What you will do: The line containing "Y2STeSe (Cm), relaxed" marks the end: write out exactly every line from the first line of the data below through that line, and only those.

___ Extracted material ___

Relaxed structures: Na4SnO3

In Na4SnO3, a fraction x of the Sn atoms was replaced by Ge. Every composition used one cell of 16 atoms with 2 of these sites, and the atoms and the lattice relaxed.

Na4SnO3 (Cc), relaxed in PBEsol (VASP):
{"group": "Cc", "cell": {"a": 5.807, "b": 16.627, "c": 5.875, "beta": 109.98}, "sites": [["Na", "4a", 0.006, 0.0435, 0.7802], ["Na", "4a", 0.0086, 0.2538, 0.7522], ["Na", "4a", 0.4588, 0.142, 0.8057], ["Na", "4a", 0.489, 0.0342, 0.2472], ["O", "4a", 0.2115, 0.1613, 0.0293], ["O", "4a", 0.2435, 0.0663, 0.4883], ["O", "4a", 0.2657, 0.437, 0.5387], ["Sn", "4a", 0.0107, 0.1435, 0.2508]]}

Relaxed structures: WMo

In WMo, every W atom was replaced by Ti or Ta. Each began in the structure of WMo, and the atoms and the lattice relaxed within its symmetry.

WMo (Pm-3m), relaxed in revPBE (VASP):
{"group": "Pm-3m", "cell": {"a": 3.174}, "sites": [["Mo", "1a", 0, 0, 0], ["W", "1b", 0.5, 0.5, 0.5]]}

TiMo (Pm-3m), relaxed in revPBE (VASP):
{"group": "Pm-3m", "cell": {"a": 3.181}, "sites": [["Mo", "1a", 0, 0, 0], ["Ti", "1b", 0.5, 0.5, 0.5]]}

TaMo (Pm-3m), held on the lattice of WMo, relaxed in revPBE (VASP):
{"group": "Pm-3m", "cell": {"a": 3.174}, "sites": [["Mo", "1a", 0, 0, 0], ["Ta", "1b", 0.5, 0.5, 0.5]]}

Relaxed structures: Y2SSe2

In Y2SSe2, a fraction x of the Se atoms was replaced by Te. Every composition used one cell of 15 atoms with 6 of these sites, and the atoms and the lattice relaxed.

Y6S3Te2Se4 (P1), relaxed in rev-vdW-DF2 (VASP):
15
Lattice="-6.2074 -3.5826 -0.0104 -6.2064 3.5809 -0.0051 2.0569 -1.2006 -9.6271" pbc="T T T"
Y -10.259 -1.197 -9.624
Y -6.213 -1.225 -9.615
Y -2.171 -1.197 -9.615
Se -4.162 -2.402 -7.698
Te -6.217 1.214 -7.707
Se -2.065 1.18 -7.691
Y -8.331 -0.032 -5.761
Y -4.106 -0.027 -5.757
Y -6.221 -3.535 -5.735
S -6.214 -1.155 -4.627
S -2.063 -1.225 -4.623
S -4.177 2.368 -4.62
Te -2.062 1.155 -1.657
Se -4.097 -2.371 -1.382
Se -6.236 1.211 -1.381

Y2STeSe (Cm), relaxed in rev-vdW-DF2 (VASP):
{"group": "Cm", "cell": {"a": 7.2, "b": 12.462, "c": 10.011, "beta": 103.99}, "sites": [["S", "2a", 0.3434, 0.5, 0.5174], ["S", "4b", 0.3375, 0.1637, 0.5176], ["Se", "2a", 0.2815, 0, 0.8635], ["Se", "4b", 0.0689, 0.3323, 0.2034], ["Te", "2a", 0.064, 0, 0.202], ["Te", "4b", 0.2804, 0.336, 0.833], ["Y", "2a", 0.1544, 0.5, 0.0071], ["Y", "2a", 0.4742, 0, 0.4019], ["Y", "4b", 0.1772, 0.1686, 0.0077], ["Y", "4b", 0.4646, 0.3298, 0.404]]}

Y6S3Te5Se (Cm), relaxed in rev-vdW-DF2 (VASP):
{"group": "Cm", "cell": {"a": 7.292, "b": 12.63, "c": 10.132, "beta": 103.87}, "sites": [["S", "2a", 0.3312, 0.5, 0.4824], ["S", "4b", 0.3258, 0.1686, 0.4829], ["Se", "2a", 0.0981, 0.5, 0.7943], ["Te", "2a", 0.3825, 0, 0.1641], ["Te", "4b", 0.0985, 0.1666, 0.7954], ["Te", "4b", 0.3907, 0.3306, 0.1639], ["Y", "2a", 0.203, 0, 0.5907], ["Y", "2a", 0.488, 0.5, 0.993], ["Y", "4b", 0.0025, 0.3381, 0.993], ["Y", "4b", 0.1939, 0.3365, 0.5908]]}

Y2STe2 (R3m), relaxed in r2SCAN+D3(BJ) (VASP):
{"group": "R3m", "cell": {"a": 4.258, "c": 29.849}, "sites": [["S", "3a", 0, 0, 0.8281], ["Te", "3a", 0, 0, 0.3876], ["Te", "3a", 0, 0, 0.5983], ["Y", "3a", 0, 0, 0.1952], ["Y", "3a", 0, 0, 0.9993]]}

Y2STe2 (R3m), relaxed in rev-vdW-DF2 (VASP):
{"group": "R3m", "cell": {"a": 4.241, "c": 29.774}, "sites": [["S", "3a", 0, 0, 0.8272], ["Te", "3a", 0, 0, 0.3885], ["Te", "3a", 0, 0, 0.5983], ["Y", "3a", 0, 0, 0.1952], ["Y", "3a", 0, 0, 0.9994]]}

Relaxed structures: Fe3CoPt4Ni4

In Fe3CoPt4Ni4, every Ni atom was replaced by Mn or Ag. Each began in the structure of Fe3CoPt4Ni4, and the atoms and the lattice relaxed within its symmetry.

Fe3CoPt4Ag4 (Pmm2), held on the lattice of Fe3CoPt4Ni4, spin-polarized, relaxed in PBE (VASP):
{"group": "Pmm2", "cell": {"a": 3.726, "b": 3.762, "c": 11.073}, "sites": [["Ag", "1b", 0, 0.5, 0.4981], ["Ag", "1b", 0, 0.5, 0.8433], ["Ag", "1c", 0.5, 0, 0.8428], ["Ag", "1d", 0.5, 0.5, 0.3296], ["Co", "1d", 0.5, 0.5, 0.0038], ["Fe", "1a", 0, 0, 0.0049], ["Fe", "1a", 0, 0, 0.3256], ["Fe", "1a", 0, 0, 0.6679], ["Pt", "1b", 0, 0.5, 0.1573], ["Pt", "1c", 0.5, 0, 0.1573], ["Pt", "1c", 0.5, 0, 0.4994], ["Pt", "1d", 0.5, 0.5, 0.6701]]}

Relaxed structures: I4/mcm W5Si3(100) on I4/mcm Mo5Si3(100)

1 cell of W5Si3(100) on 1 of Mo5Si3(100), with [001] along [001]; the film is strained by +0.4% and −0.7% in the plane and +0.2% along its normal. The learned potential PET-MAD placed the film on the substrate, for up to three pairs of terminations. DFT then relaxed up to 6 Å on each side of the interface, with the rest of the substrate held and the rest of the film rigid, and the same atoms of each slab alone.

The interface (30 Mo, 36 Si and 30 W atoms), relaxed in r2SCAN+rVV10:
96
Lattice="4.892 0 0 0 9.6335 0 0 0 43.2" pbc="T T F"
Mo 2.446 4.135 7.296
Mo 0 5.502 7.296
Si 0.005 3.092 7.93
Si 2.452 6.548 7.926
Mo 2.449 2.23 8.943
Mo 0.004 7.41 8.942
Si 1.222 0.003 9.4
Si 3.667 0.002 9.404
Mo 1.224 4.82 9.648
Mo 3.67 4.819 9.649
Mo 4.891 2.15 10.32
Mo 2.447 7.492 10.318
Si 2.447 3.187 11.268
Si 0.002 6.451 11.269
Mo 2.444 0.682 11.713
Mo 0.003 8.952 11.71
Mo 0 4.063 12.276
Mo 2.448 5.572 12.275
Si 0 1.611 12.804
Si 2.446 8.022 12.804
Mo 2.446 2.66 13.675
Mo 0 6.974 13.675
Mo 1.223 0 14.415
Mo 3.669 0 14.415
Si 1.223 4.817 14.415
Si 3.669 4.817 14.415
Mo 0 2.66 15.155
Mo 2.446 6.974 15.155
Si 2.446 1.615 16.016
Si 0 8.018 16.016
Mo 2.446 4.076 16.569
Mo 4.891 5.557 16.569
Mo 4.891 0.741 17.051
Mo 2.446 8.891 17.051
Si 4.891 3.214 17.62
Si 2.445 6.418 17.62
Mo 2.445 2.155 18.495
Mo 4.891 7.477 18.495
Si 1.222 -0.001 19.195
Si 3.668 -0.001 19.195
Mo 1.222 4.816 19.233
Mo 3.668 4.816 19.233
Mo 4.891 2.139 19.945
Mo 2.445 7.492 19.945
Si 2.445 3.204 20.826
Si 4.891 6.427 20.826
W 2.445 0.722 21.369
W 4.891 8.908 21.369
Mo 4.891 4.08 21.88
Mo 2.445 5.55 21.88
Si 4.891 1.619 22.4
Si 2.445 8.011 22.4
W 2.445 2.648 23.296
W 4.891 6.983 23.297
Si 1.222 4.815 23.998
Si 3.668 4.815 23.998
W 1.222 9.631 24.016
W 3.668 9.631 24.017
W 4.891 2.659 24.746
W 2.445 6.972 24.747
Si 2.444 1.616 25.627
Si 4.891 8.013 25.629
W 2.444 4.099 26.165
W 4.89 5.53 26.166
W 4.891 0.727 26.661
W 2.445 8.903 26.661
Si 4.891 3.193 27.211
Si 2.446 6.436 27.21
W 2.445 2.149 28.085
W 4.891 7.481 28.09
Si 1.222 0 28.815
Si 3.668 0 28.815
W 1.223 4.816 28.812
W 3.666 4.813 28.814
W 0.002 2.152 29.544
W 2.442 7.479 29.538
Si 2.446 3.192 30.428
Si 4.889 6.436 30.427
W 2.447 0.74 30.947
W 0 8.892 30.943
W 0.001 4.15 31.535
W 2.443 5.48 31.532
Si 0.005 1.644 31.944
Si 2.444 7.984 31.942
W 2.446 2.688 32.899
W 4.89 6.945 32.893
W 1.224 9.629 33.54
W 3.67 9.631 33.535
Si 1.221 4.817 33.899
Si 3.667 4.817 33.899
W 0 2.59 34.257
W 2.448 7.042 34.258
Si 2.452 1.801 35.287
Si 0.001 7.823 35.283
W 0.002 0.625 35.927
W 2.449 9.004 35.925

The strained slab of I4/mcm W5Si3(100) alone (18 Si and 30 W atoms), relaxed in r2SCAN+rVV10:
48
Lattice="4.892 0 0 0 9.6335 0 0 0 28" pbc="T T F"
W 2.441 0.694 6.915
W 4.887 8.93 6.914
Si 4.887 1.779 7.418
Si 2.441 7.845 7.419
W 2.441 2.614 8.567
W 4.887 7.011 8.568
Si 1.218 4.812 8.934
Si 3.664 4.812 8.935
W 1.218 9.629 9.23
W 3.664 9.629 9.231
W 4.887 2.655 9.907
W 2.441 6.97 9.908
Si 2.441 1.631 10.849
Si 4.887 7.993 10.851
W 2.441 4.146 11.299
W 4.888 5.479 11.301
W 4.887 0.745 11.854
W 2.441 8.879 11.854
Si 4.887 3.197 12.387
Si 2.443 6.427 12.386
W 2.441 2.147 13.271
W 4.887 7.479 13.276
W 1.219 4.814 13.998
W 3.663 4.811 14
Si 1.218 9.631 14.001
Si 3.665 9.631 14.001
W 4.891 2.149 14.73
W 2.438 7.477 14.724
Si 2.442 3.19 15.614
Si 4.886 6.434 15.613
W 2.443 0.737 16.133
W 4.888 8.889 16.129
W 4.89 4.147 16.721
W 2.439 5.478 16.718
Si 0.001 1.642 17.13
Si 2.441 7.982 17.128
W 2.443 2.686 18.085
W 4.887 6.943 18.079
W 1.22 9.627 18.726
W 3.667 9.629 18.721
Si 1.218 4.815 19.085
Si 3.664 4.814 19.085
W 4.888 2.588 19.443
W 2.445 7.04 19.443
Si 2.449 1.799 20.473
Si 4.889 7.82 20.47
W 4.891 0.622 21.113
W 2.445 9.002 21.111

Relaxed structures: TaNb3As2P2

In TaNb3As2P2, every P atom was replaced by Sb or Bi. Each began in the structure of TaNb3As2P2, and the atoms and the lattice relaxed within its symmetry.

TaNb3As2Sb2 (Cm), relaxed in PBE:
{"group": "Cm", "cell": {"a": 12.485, "b": 3.588, "c": 7.27, "beta": 106.49}, "sites": [["As", "2a", 0.1679, 0.5, 0.5796], ["As", "2a", 0.4168, 0.5, 0.4616], ["Nb", "2a", 0.0014, 0.5, 0.7312], ["Nb", "2a", 0.2433, 0, 0.8513], ["Nb", "2a", 0.4977, 0, 0.2706], ["Sb", "2a", 0.1686, 0.5, 0.0866], ["Sb", "2a", 0.4206, 0.5, 0.9603], ["Ta", "2a", 0.2533, 0, 0.3934]]}

TaNb3As2Bi2 (Cm), relaxed in PBE:
{"group": "Cm", "cell": {"a": 12.577, "b": 3.637, "c": 7.427, "beta": 106.24}, "sites": [["As", "2a", 0.1678, 0.5, 0.5764], ["As", "2a", 0.4168, 0.5, 0.4646], ["Bi", "2a", 0.1696, 0.5, 0.0881], ["Bi", "2a", 0.4214, 0.5, 0.9616], ["Nb", "2a", 0.0024, 0.5, 0.7231], ["Nb", "2a", 0.2393, 0, 0.837], ["Nb", "2a", 0.4967, 0, 0.2815], ["Ta", "2a", 0.2555, 0, 0.4025]]}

___

Answer to the exercise:
Relaxed structures: Na4SnO3

In Na4SnO3, a fraction x of the Sn atoms was replaced by Ge. Every composition used one cell of 16 atoms with 2 of these sites, and the atoms and the lattice relaxed.

Na4SnO3 (Cc), relaxed in PBEsol (VASP):
{"group": "Cc", "cell": {"a": 5.807, "b": 16.627, "c": 5.875, "beta": 109.98}, "sites": [["Na", "4a", 0.006, 0.0435, 0.7802], ["Na", "4a", 0.0086, 0.2538, 0.7522], ["Na", "4a", 0.4588, 0.142, 0.8057], ["Na", "4a", 0.489, 0.0342, 0.2472], ["O", "4a", 0.2115, 0.1613, 0.0293], ["O", "4a", 0.2435, 0.0663, 0.4883], ["O", "4a", 0.2657, 0.437, 0.5387], ["Sn", "4a", 0.0107, 0.1435, 0.2508]]}

Relaxed structures: WMo

In WMo, every W atom was replaced by Ti or Ta. Each began in the structure of WMo, and the atoms and the lattice relaxed within its symmetry.

WMo (Pm-3m), relaxed in revPBE (VASP):
{"group": "Pm-3m", "cell": {"a": 3.174}, "sites": [["Mo", "1a", 0, 0, 0], ["W", "1b", 0.5, 0.5, 0.5]]}

TiMo (Pm-3m), relaxed in revPBE (VASP):
{"group": "Pm-3m", "cell": {"a": 3.181}, "sites": [["Mo", "1a", 0, 0, 0], ["Ti", "1b", 0.5, 0.5, 0.5]]}

TaMo (Pm-3m), held on the lattice of WMo, relaxed in revPBE (VASP):
{"group": "Pm-3m", "cell": {"a": 3.174}, "sites": [["Mo", "1a", 0, 0, 0], ["Ta", "1b", 0.5, 0.5, 0.5]]}

Relaxed structures: Y2SSe2

In Y2SSe2, a fraction x of the Se atoms was replaced by Te. Every composition used one cell of 15 atoms with 6 of these sites, and the atoms and the lattice relaxed.

Y6S3Te2Se4 (P1), relaxed in rev-vdW-DF2 (VASP):
15
Lattice="-6.2074 -3.5826 -0.0104 -6.2064 3.5809 -0.0051 2.0569 -1.2006 -9.6271" pbc="T T T"
Y -10.259 -1.197 -9.624
Y -6.213 -1.225 -9.615
Y -2.171 -1.197 -9.615
Se -4.162 -2.402 -7.698
Te -6.217 1.214 -7.707
Se -2.065 1.18 -7.691
Y -8.331 -0.032 -5.761
Y -4.106 -0.027 -5.757
Y -6.221 -3.535 -5.735
S -6.214 -1.155 -4.627
S -2.063 -1.225 -4.623
S -4.177 2.368 -4.62
Te -2.062 1.155 -1.657
Se -4.097 -2.371 -1.382
Se -6.236 1.211 -1.381

Y2STeSe (Cm), relaxed in rev-vdW-DF2 (VASP):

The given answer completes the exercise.